A skutterudite thermoelectric module with high aspect ratio applied to milliwatt radioisotope thermoelectric generator

Abstract

This study focuses on the design and optimization of a high aspect ratio skutterudite (SKD) thermoelectric module (TEM) for a milliwatt Radioisotope Thermoelectric Generator (RTG). The RTG is a solid-state energy conversion device that utilizes the heat generated by radioactive isotope decay to generate electrical energy through the Seebeck effect. The aim of this work is to enhance the output performance of the RTG by investigating the influence of TEM structure on temperature distribution and overall performance using thermal resistance network and finite element analysis (FEA) methods. In this work, the RTG's Radioisotope Heater Unit (RHU) and diameter are kept constant as 4 W and 70 mm, while the effects of leg length (L), number of legs (n), and cross-sectional area (A) on voltage, output power, and conversion efficiency are studied.
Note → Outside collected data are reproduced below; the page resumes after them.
First-principles data

Compound & Space group & Case & Method & Remark & Result & experimental value \\
\hline
WMoO6 & P4/mmm & at 7.5 GPa & DFT-PBE & - & atomic volume 13.5 Å³ per atom & - \\
monoclinic Fe2Mn & #12 & (001)-plane biaxial strain: +1.5% & SCAN & - & net spin moment 0.00 Bohr magnetons per atom & - \\
tetragonal SnTi2PbS6 & #123 & - & DFT-PBE & - & density of states within about 0.2 eV of the Fermi energy 0.292 states/eV per atom & - \\
ReMoS4 & - & two-dimensional structure, +1% in-plane uniaxial strain perpendicular to the shortest lattice vector & DFT-PBE & - & lattice parameter a 3.138 Å; lattice parameter b 5.618 Å; mean NN distance 2.399 Å; thickness between the outermost atoms 3.252 Å; minimum first-shell coordination distance d_min of S 2.386 Å; maximum first-shell bond length around sulfur 2.475 Å & - \\
tetragonal Sn3MgO4 & #99 & - & rev-vdW-DF2 & - & calculated minimum direct band gap 1.823 eV & - \\
rhombohedral GaP & #166 & - & hybrid DFT (HSE06) & - & calculated Eg 1.46 eV & GaP (cubic, F-43m): band gap 2.26 eV (300 K) \\
cubic WK2Cl6 & #225 & (001)-plane biaxial strain: +0.5% & DFT-PBE & - & atomic volume 27.8 Å³ per atom & - \\
Ga7P6As & R3m & +6.75% shear strain between [0001] and [1-100] & GFN1-xTB (tight binding) & - & E_strained − E_unstrained 11.35 meV per atom; tangential stress 2.419 GPa & - \\
TaSi3C4 & P3m1 & +1.6% uniaxial strain along [11-20] & GFN1-xTB (tight binding) & - & density of states within about 0.4 eV of the Fermi energy 0.259 states/eV per atom & - \\
trigonal PtTiSe4 & #164 & (0001)-plane biaxial strain: -1% & rev-vdW-DF2 & - & lattice strain perpendicular to the (0001) planes 1.201 % & - \\
tetragonal Ti2SrBaO6 & #107 & - & PET-OMAD-S+D3(BJ) (machine-learned potential) & - & atomic volume 11.9 Å³ per atom & - \\
W2S3Se & - & two-dimensional structure, uniaxially strained by +4% along a shortest lattice vector, transverse dimensions unchanged & vdW-DF-cx & - & calculated Eg 1.54 eV & - \\
orthorhombic PtSnS4 & #74 & strained +3% in shear between [100] and [010] & DFT-PBE & doubtful & CBM effective mass 0.46 m0 & - \\
cubic LaLiCs2F6 & #225 & - & DFT-PBEsol & - & lowest q = 0 optical phonon frequency ν_opt (minus sign if imaginary) 68.48 cm^-1; average electronic part of the relative permittivity 2.498; long-wavelength index of refraction (isotropic average) 1.581; refractive index difference ne − no 0.000 & - \\
monoclinic Al2GaPAs2 & #8 & (001)-plane biaxial strain: -2.25% & DFT-PBEsol & - & CBM effective mass 0.33 m0 & - \\
monoclinic GeSiO4 & #4 & under uniaxial strain of +0.8% in the [001] direction & RPBE+D3 & - & hole effective mass (harmonic mean over directions) 2.709 m0 & - \\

formula; symmetry; method; result
Nb2Ir3Co3; Amm2; GGA-PBEsol; "density of states within about 0.4 eV of the Fermi level 0.839 states/eV per atom; spin polarisation near the Fermi level -1.38 %; largest spin moment on one atom 0.097 μB"
CeNi4B; P6/mmm; r2SCAN+rVV10; density of states within about 0.4 eV of the Fermi level 1.110 states/eV per atom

otherwise H-covered Si(001)-2×1, band of the Si-H stretch of SiH bonded to Ge and two Si (one mode per cell) at the reacting site after the step Cl* + H* → HCl(g) (with one atom from each of two neighbouring top atoms that aren't dimerised (SiH-Cl and GeH-H); each site atom also has an outer H), 2.4 nm² cell by rev-vdW-DF2 (remark: the product may have lower forms) -> harmonic vibrational frequency 2083 cm⁻¹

1. ferroelectric LiTaO3 (R3c), O vacancy: r2SCAN with HSE06 band edges (remark: further charges may be stable) ZPL energy for hole capture by the +1 charge state 4.23 eV, lattice reorganization energy λ (h⁺ capture, initial q = +1) 1.21 eV, mean phonon energy Eph for capture of a hole by the +1 charge state 58 meV, lower bound to the Huang-Rhys S factor for hole capture at a centre in charge state +1 20.8, classical hole capture barrier from the configuration coordinate diagram (initial charge +1) 1.87 eV, PL peak position for radiative hole capture by the +1 charge state 3.02 eV
2. β-gallium monosulfide, N_{S}: r2SCAN+rVV10 with HSE06 band edges ZPL energy for electron capture by the 0 charge state 1.82 eV, relaxation energy E_rel (electron capture, initial charge 0) 0.24 eV, mean phonon energy ħω for electron capture at q = 0 33 meV, lower bound on the HR factor for electron capture at charge 0 7.2, classical electron capture barrier ΔEb (initial charge 0) 2.66 eV, Eem (radiative e⁻ capture, initial charge 0) 1.59 eV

DFT (PBEsol) predicts that a neutral Ni_Pd center in monoclinic Hf2PdNiSi4 [Pm, monoclinic] (32-atom cell, from the pure elements) has a defect formation energy of 0.22 eV.

DFT (PBEsol) gives a neutral Cs_K center in monoclinic Cs2KInBr4 [P2/m, monoclinic] (32-atom cell, from the pure elements) a defect formation energy of -0.02 eV.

Simulation summary

| crystal | space group | method | ΔH_f [eV atom⁻¹] | measured |
|---|---|---|---|---|
| AgBaCdF3S3Sr2 | P-4m2, no. 115 | DFT (r2SCAN) | -2.55 | - |
| ClGaS2Zn | P-3m1, no. 164 | r2SCAN+rVV10 | -0.88 | - |
| La2Sc2Si2B | I4/mmm | DFT (r2SCAN) | -0.62 | - |
| TaW | Cmmm, no. 65 | DFT (r2SCAN) | -0.06 | - |
| MoN3TiV | R3, no. 146 | DFT-PBEsol | -1.30 | - |
| Au3Ti4W8 | I4/mmm, no. 139 | DFT-PBEsol | -0.21 | - |
| BaO5Sn2 | P-1, no. 2 | hybrid DFT (HSE06) | -2.02 | - |
| dinickel phosphide | P-62m, no. 189 | DFT (r2SCAN) | -0.49 | formation enthalpy -184.9 kJ/mol (hexagonal, 298 K) |
| Al2SrTe4 | I422, no. 97 | r2SCAN+rVV10 | -0.99 | - |
| Mo2O4Zn | Pmma, no. 51 | r2SCAN+U | -1.74 | - |
| Ag5InTe4 | P-42m, no. 111 | r2SCAN+rVV10 | -0.08 | - |
| B8CuF32GdMg2 | P-1, no. 2 | r2SCAN+rVV10 | -3.20 | - |
| Ac2N3Sc | C2/c, no. 15 | DFT (r2SCAN) | -1.50 | - |
| BaNi2(AsO4)2 | R-3 | DFT (r2SCAN) | -1.75 | - |
| P4Si2W | P63/mmc, no. 194 | DFT (r2SCAN) | -0.30 | - |
| CrGa3O6 | Amm2, no. 38 | r2SCAN+U | -2.21 | - |
| S3Sb16Se21 | P-1, no. 2 | r2SCAN+rVV10 | -0.29 | - |
| Y2MgGeO6 | R3 | DFT (r2SCAN) | -3.09 | - |
| Mn2ScW | Fm-3m, no. 225 | DFT-PBEsol | 0.03 | - |
| Ir2O6Pb | P-31m, no. 162 | DFT (r2SCAN) | -0.92 | - |
| Be13C5N2 | I-4m2, no. 119 | DFT (r2SCAN) | -0.47 | - |
| Bi6C14CsK | P6, no. 168 | r2SCAN+rVV10 | -0.04 | - |
| Pd9Zn9Si2 | P4/mmm | DFT (r2SCAN) | -0.47 | - |
| LiSrCu7Mn3Ge4Se16 | P1 | DFT (r2SCAN) | -0.56 | - |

It is observed that increasing L, selecting an appropriate A, and reducing n result in a larger temperature gradient within the TEM, ultimately improving the output power and conversion efficiency of the milliwatt RTG. For A = 0.64 mm2, L = 25 mm, and n = 36, the milliwatt RTG generates maximum output power (Pmax) of 86.95 mW and maximum conversion efficiency (ηrmax) of 2.17%. To optimize the output power and conversion efficiency of the milliwatt RTG while simultaneously assuring the large voltage and manufacturability, a SKD TEM with 64 legs, each with dimensions of 0.8 × 0.8 × 25 mm3, is chosen. The milliwatt RTG installed with this SKD TEM will provide a voltage output (Vout) of 1.13 V, maximum output power (Pmax) of 63.30 mW, and maximum conversion efficiency (ηrmax) of 1.58%. Furthermore, it exhibits excellent environmental adaptability, capable of operating in ambient temperatures (T∞) up to 538 K. The thermal stress distribution in the high aspect ratio SKD TEM is also analyzed. Due to the varying coefficients of thermal expansion (CTE) between the SKD material and the adhesive, the maximum stress within the SKD TEM occurs inside and around the p-SKD legs. Finally, a SKD TEM of 9.9 × 9.9 × 25 mm3 containing 64 legs with each leg's dimension of 0.8 × 0.8 × 25 mm3 is fabricated. It shows an open circuit voltage (Voc) of 3.51 V, a maximum output power (Pmax) of 194.45 mW, and a maximum conversion efficiency (ηtmax) of 3.4% at the hot side temperature (Th) of 723 K and cold side temperature (Tc) of 296 K.